🤖 AI Summary
Traditional embodied intelligence systems rely on multiple isolated modules to handle perception, reasoning, imagination, and action separately, hindering synergistic optimization. This work proposes the first unified paradigm for embodied foundation models, centered around a single vision-language model (VLM) that autoregressively generates task-oriented chains of thought in a single forward pass and simultaneously predicts future video frames and actions via a Unified Future Generator (UFG). The model achieves, for the first time, end-to-end joint training and shared representations across all four core capabilities, thereby overcoming the fragmented multi-module paradigm. It attains a score of 64.7 across eight VLM benchmarks, ranks first on WorldArena with 66.03, and achieves 93.5 on RoboTwin—second among action methods—demonstrating its strong expertise and comprehensive performance.
📝 Abstract
We present Pelican-Unified 1.0, the first embodied foundation model trained according to the principle of unification. Pelican-Unified 1.0 uses a single VLM as a unified understanding module, mapping scenes, instructions, visual contexts, and action histories into a shared semantic space. The same VLM also serves as a unified reasoning module, autoregressively producing task-, action-, and future-oriented chains of thought in a single forward pass and projecting the final hidden state into a dense latent variable. A Unified Future Generator (UFG) then conditions on this latent variable and jointly generates future videos and future actions through two modality-specific output heads within the same denoising process. The language, video, and action losses are all backpropagated into the shared representation, enabling the model to jointly optimize understanding, reasoning, imagination, and action during training, rather than training three isolated expert systems.

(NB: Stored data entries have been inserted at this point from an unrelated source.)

| Compound | Bandgap (eV) |
|---|---|
| UGa5Ni | 0 |
| YbNi2Ge2 | 0 |
| ScNiSb | 0.38 |
| nickelous bromide | 3.5 |
| LaNiBN | 0 |
| CeNiGe2 | 0 |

| Material | Gap (eV) |
|---|---|
| PtSbS | 0 |
| Cs3Sb1.7Bi0.3Cl9 | 2.85 |
| Ba₂Sb₂O₂S₃ | 2.78 |
| Pb₃Sb₈S₁₅ | 1.6 |
| RbSb | 0.88 |
| BiSnSbO₆ | 2.83 |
Values from experiment

Q: What bond length has been measured for K2NbOF5 (P4/nmm, four equivalent F atoms (F2), for Nb-F)?
A: 1.84 Å.

Q: What bond length has been measured for ThTe (Pm-3m, CsCl type, for Th-Te)?
A: 3.32 Å.

Q: What bond length has been measured for Ni3S2 (R32, powder, low-temperature modification (heazlewoodite), shorter pair of the distorted NiS4 tetrahedron, for Ni-S)?
A: 2.25 Å.

Task: give the experimental result for Pr (Fm-3m, fcc, for Pr-Pr).
Answer: bond length 3.65 Å

Task: give the experimental result for KH3(SeO4)2 (H2SeO4 group, O coordinated by 2 metals only, for Se-O).
Answer: bond length 1.592 Å

Task: give the experimental result for Ce2O2S (P-3m1, La2O3 type, for Ce-S).
Answer: bond length 3.04 Å

Task: give the experimental result for YBa2Cu3O6.35 (P4/mmm, tetragonal, Y-O(3) bond, for Y-O).
Answer: bond length 2.401 Å

Q: What bond length has been measured for NH4IO3 (mean of three short bonds, for I-O)?
A: 1.8 Å.

Q: What bond length has been measured for PdCl2 (α, for Pd-Cl)?
A: 2.31 Å.

Task: give the experimental result for TeCl4 (shortest primary bond, Te2 site, for Te-Cl).
Answer: bond length 2.3 Å

Task: give the experimental result for LiN2H3BH3 (P21/c, α, for N-N, 298 K).
Answer: bond length 1.469 Å

Q: What bond length has been measured for CuF2 (four short bonds, for Cu-F)?
A: 1.93 Å.

Task: give the experimental result for K2ReBr6 (Fm-3m, K2PtCl6 type, for Re-Br).
Answer: bond length 2.5 Å

Q: What bond length has been measured for CuUO2(OH)4 (P-1, vandenbrandeite, shorter axial uranyl bond, for U-O)?
A: 1.77 Å.

Task: give the experimental result for Rb3H(SeO4)2 (powder, O coordinated by 3 metals only, for Se-O).
Answer: bond length 1.62 Å

Q: What bond length has been measured for Bi (rhombic, for Bi-Bi)?
A: 3.07 Å.

Task: give the experimental result for Zn2Cu(AsO4)2 (P-1, stranskiite, square-planar Cu site, longer distance, for Cu-O).
Answer: bond length 2.014 Å

Task: give the experimental result for MnB2 (P6/mmm, AlB2 type, for B-B).
Answer: bond length 1.736 Å

Task: give the experimental result for MgO (Fm-3m, NaCl type, for Mg-O).
Answer: bond length 2.11 Å

Task: give the experimental result for BaFe12O19 (P63/mmc, magnetoplumbite, Ba-O(3), for Ba-O).
Answer: bond length 2.952 Å

Q: What bond length has been measured for GeO2 (P3221, α-quartz-like, longer of two independent distances, for Ge-O)?
A: 1.741 Å.

Task: give the experimental result for KH2PO4 (I-42d, tetragonal, for P-O, 132 K).
Answer: bond length 1.541 Å

Task: give the experimental result for Mo4P3 (Mo4P3 type, oP56, approximate average Mo-P distance, for Mo-P).
Answer: bond length 2.48 Å

Q: What bond length has been measured for K2NbOF5 (for Nb-O)?
A: 1.68 Å.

| composition | effective paramagnetic moment [μB], lab-measured |
|---|---|
| Mn(NH4)2(SO4)2(H2O)6 (for Mn) | 5.85 |
| FeSiF6(H2O)6 (principal moment perpendicular to axis, approximate, maximum versus temperature, for Fe, in the basal plane, 20 K) | 5.8 |
| La1.85Sr0.15Cu0.99Fe0.01O4 (oxygen content 4-y, for Fe) | 3 |
| NdS (for Nd) | 3.24 |
| TbBi (Fm-3m, NaCl type, for Tb) | 9.52 |
| Co0.05Mg0.95Al2O4 (Fd-3m, spinel, quenched from 1073 K, for Co) | 4.42 |
| NiCl2 (fit below 510 K, for Ni) | 3.32 |
| TbCo2Si2 (for Tb) | 10.2 |
| CoCl2 (Curie-Weiss fit above about 30 K, for Co) | 5.29 |
| Fe(NH4)2(SO4)2(H2O)6 (for Fe) | 5.49 |
| ErRh4B4 (Curie-Weiss fit, for Er) | 9.62 |
| Cs2CoCl4 (for Co, 300 K) | 4.3 |
| Ho0.75Pr0.25Al2 (average over both rare earths) | 9.31 |
| TbBe13 (above 14 K, for Tb) | 9.7 |
| CrCl3 (from Curie constant, for Cr) | 3.82 |
| YBa2Cu2.97Fe0.03O7 (ceramic, per Fe atom, above Tc, oxygen content 7-delta, for Fe) | 5.5 |
| Sm2(SO4)3(H2O)8 (from room-temperature susceptibility, Curie law without Weiss constant, for Sm, 298 K) | 1.54 |
| USb (Fm-3m, NaCl type, for U) | 3.64 |
| EuCl2 (n_eff from susceptibility at 300 K, for Eu, 300 K) | 7.92 |
| PrNi2Si2 (for Pr) | 3.67 |
| Ca2CoO3(CoO2)1.62 (above the 420 K spin-state transition, for Co) | 2.83 |
| SmOs4Sb12 (Im-3, filled skutterudite, for Sm) | 0.63 |
| Gd2O3 (apparent moment at room temperature, for Gd, 298 K) | 7.9 |
| MgFe4(SO4)6(OH)2(H2O)20 (magnesiocopiapite, single-temperature value near room temperature, lowered by antiferromagnetic coupling, for Fe) | 4.7 |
[lab-measured] Fe0.9716V0.0284 (minor C, Si, Mn, 0.27% Ni impurities, 298 K): Young's modulus = 212.8 GPa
Laboratory data

formula & method & refractive index \\
\hline
RbHSO4 (at 589 nm, only one index listed) & experiment & 1.473 \\
SiO2 (at 589 nm, tridymite, single value for anisotropic crystal) & experiment & 1.48 \\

compound & method & density [g/cm³] \\
\hline
Fe2O3 (298 K) & experiment & 5.3 \\
SnF4 (tetragonal, 298 K) & experiment & 4.8 \\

Reported measurements

| composition | refractive index, measured |
|---|---|
| Ba2NaNb5O15 (at 457.9 nm, greatest principal value, 293 K) | 2.4 |
| AlF3 (average index) | 1.4 |
| KNbO3 (at 1064 nm, orthorhombic, least principal value, 293 K) | 2.1 |
| (NH4)3MoO3F3 (at 589 nm) | 1.6 |
| Al2SiO4F2 (at 589 nm, topaz, single value for birefringent crystal) | 1.6 |
| CaF2 (at 1030 nm) | 1.4 |
| Rb3ZnBr5 (at 589 nm) | 1.7 |
| BaSO4 (at 589 nm, orthorhombic, greatest principal value, 298 K) | 1.6 |
| Fe2O3 (R-3c, at 759 nm, hematite, along c) | 2.7 |
| GaAs0.583P0.417 (polycrystal, at 1030 nm, Se- or Te-doped, n~1e18 cm-3, 300 K) | 3.3 |
| LiTaO3 (at 800 nm, in the basal plane) | 2.2 |
| Cr (at 1550 nm) | 4.2 |
| MgF2 (at 1550 nm, in the basal plane) | 1.4 |
| GaAs (zincblende, 298 K) | 3.3 |
| Be3Al2Si6O18 (at 589 nm, beryl, greatest principal value) | 1.6 |
| TeO2 (at 589 nm, tetragonal, in the basal plane) | 2.3 |
| MnSn(OH)6 (at 589 nm, wickmanite) | 1.7 |
| Al2SiO5 (Pnnm, at 589 nm, andalusite, middle principal value) | 1.6 |
| Sb2O3 (film, at 550 nm, indicative, varies with preparation) | 2 |
| Na10Fe2Si8O24 (at 589 nm, along c) | 1.6 |
| SiO2 (amorphous, at 500 nm, fused silica, 298 K) | 1.5 |
| Na2B(OH)4Cl (P4/nmm, at 589 nm, teepleite, in the basal plane) | 1.5 |
| RbH2PO4 (at 750 nm, in the basal plane) | 1.5 |
| B (at 650 nm) | 3.3 |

| Crystal | Gap (eV) |
|---|---|
| Ag2Mo3Te3O16 | 2.85 |
| Ce2Te3 | 1.2 |
| Sb1.97Cr0.03Te3 | 0.17 |
| LaTe | 0 |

Experiments demonstrate that unification does not imply compromise. With a single checkpoint, Pelican-Unified 1.0 achieves strong performance across all three capabilities: 64.7 on eight VLM benchmarks, the best among comparable-scale models; 66.03 on WorldArena, ranking first; and 93.5 on RoboTwin, the second-best average among compared action methods. These results show that the unified paradigm succeeds in preserving specialist strength while bringing understanding, reasoning, imagination, and action into one model.